» **WORK TASK**
Using the statement on xenophobia from the Social Movements Indaba, answer these short questions.
1. In what year was the SMI formed?
2. Which church was raided by the police on the 31st of January 2008?
3. In which two places are SMI delegations meeting with community-based organisations?

» **EXCERPT PROVIDED**
The Social Movements Indaba -– a co-ordinating national body of social movements, civil society and activist organisations –- is organising with its affiliated organisations and immigrant communities to roll back the groundswell of xenophobia. In the years since its formation in 2002, the SMI has linked organisations of the poor in struggle for basic services, international solidarity and against police repression. At its last national meeting in December in Cape Town, the SMI identified xenophobia as a pervasive problem in communities and undertook to campaign against hatred of foreigners. Now that the crisis of hate crime is no longer foreboding and is terrifyingly HERE, there is no time to stall and wish we were better prepared. We are without hesitation committed to the struggles for social justice, internationalism and solidarity with all repressed people.

While the police have been deployed to try keep a lid on the pressure that has boiled over, this is no solution to the safety and security of all. As a xenophobic force in Johannesburg pre-existing the outbreak of violence, the police cannot be trusted to be more than the brute barrier between perpetrators and their targeted victims. The South African Police Services and Johannesburg Metro Police harass immigrants to solicit bribes as a matter of practice. Calling on the police to ``do their work’’ as President Thabo Mbeki and his [African National Congress] government have done does not, therefore, address the issues of safety and security amongst immigrant communities. The refugee communities do not trust the police as impartial arbiters of the conflict. The police conducted a brutal raid on the Central Methodist Church on the 31st of January 2008 under the pretext of crime prevention. Criminalisation of immigrants is a smokescreen for deportation and bribery that the police has not cleared.

Misdirected anger

Long-lasting safety and security for all does not include deportation of foreign nationals, whether voluntary or not. Xenophobia’s origins lie within the conditions of poverty in which the majority of South Africans live. Immigrants have been targeted for their ethnic difference and for their very similarity with their persecutors. Seen as competitors for scarce jobs and housing, South Africans have misdirected their anger at conditions of poverty that are unchanging. Their fellow brothers and sisters who are enduring the same cannot be responsible for what the economic and political system has created. While we struggle for a change to the neoliberal capitalist system that has created this reality, rearguard struggles for safety and security of immigrants in the country must continue. The SMI gives thanks for those humanitarian organisations, emergency services and churches that are trying to stem the tide of bloodletting and forced removals. We will organise against the creation of refugee camps and work towards the reintegration of immigrants in our communities. In working to recover our common humanity and restore calm, delegations from the SMI are meeting with community-based organisations in Alexandra and the inner city, and as the programme of action to roll-back the hate unfolds, the SMI will be going further afield to speak to affected communities.

» **DATA**
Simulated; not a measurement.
{"formula": "KCaZnF6", "space_group": "Imma", "property": "Bader charges", "method": {"name": "r²SCAN, with Bader's analysis of the density", "program": "our DFT code", "known_error": "In our tests on over 100 crystals, our DFT code's and VASP's mean charges of an element differed by 0.01 e in the median, and by about 0.3 e at most, in perchlorates, where our DFT code's match a calculation with all the electrons."}, "notes": ["Sites are numbered by element in the order of the structure's list, and are given only where an element's atoms differ by 0.05 e or more.", "A Bader charge is not an oxidation state: in a salt it's usually smaller, and in an alloy it also counts how the atoms share the space.", "Our own script averages the atoms' charges, and gives any maximum of the density on a bond between two like atoms of a non-metal or metalloid to those atoms.", "The remaining notes are on the crystal's structure and ground state.", "r²SCAN can choose the wrong magnetic order, or give one to a crystal that really has none."], "caution": "The crystal's structure or ground state is in some doubt; see the notes after the results.", "structure": {"cell": {"a": 7.275, "b": 7.465, "c": 9.665}, "sites": [["K", "4e", 0, 0.25, 0.6542], ["Ca", "4c", 0.25, 0.25, 0.25], ["Zn", "4a", 0, 0, 0], ["F", "4e", 0, 0.25, 0.0861], ["F", "4e", 0, 0.25, 0.3792], ["F", "16j", 0.1816, 0.0401, 0.8666]], "relaxed_in": "r²SCAN", "starting_structure": "a calculated one from the Alexandria database"}, "values": {"mean_charges_e": {"K": 0.92, "Ca": 1.7, "Zn": 1.72, "F": -0.72}, "charges_of_unlike_sites_e": {"F1": -0.81, "F2": -0.84, "F3": -0.67}, "mean_basin_volumes_Å3": {"K": 20.1, "Ca": 11.8, "Zn": 7.4, "F": 15.2}}, "ground_state": {"method": "r²SCAN", "program": "our DFT code", "energy_above_hull_meV_per_atom": 43, "magnetic_order": "antiferromagnetic"}, "notes_on_the_results": {"notes": ["The remaining notes are on the crystal's structure and ground state.", "Where a spin is spread over several atoms, as here, the gap in r²SCAN was typically about half of HSE06's in our tests."]}, "run_times": {"this_property": ["Our DFT code, r²SCAN single point with Bader charges (18 atoms, 144 k-points, spin-polarised): 20 s on 16 vCPUs (Intel Xeon)."]}}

» **EXPECTED ANSWER**
1. 2002
2. The Central Methodist Church
3. Alexandra and the inner city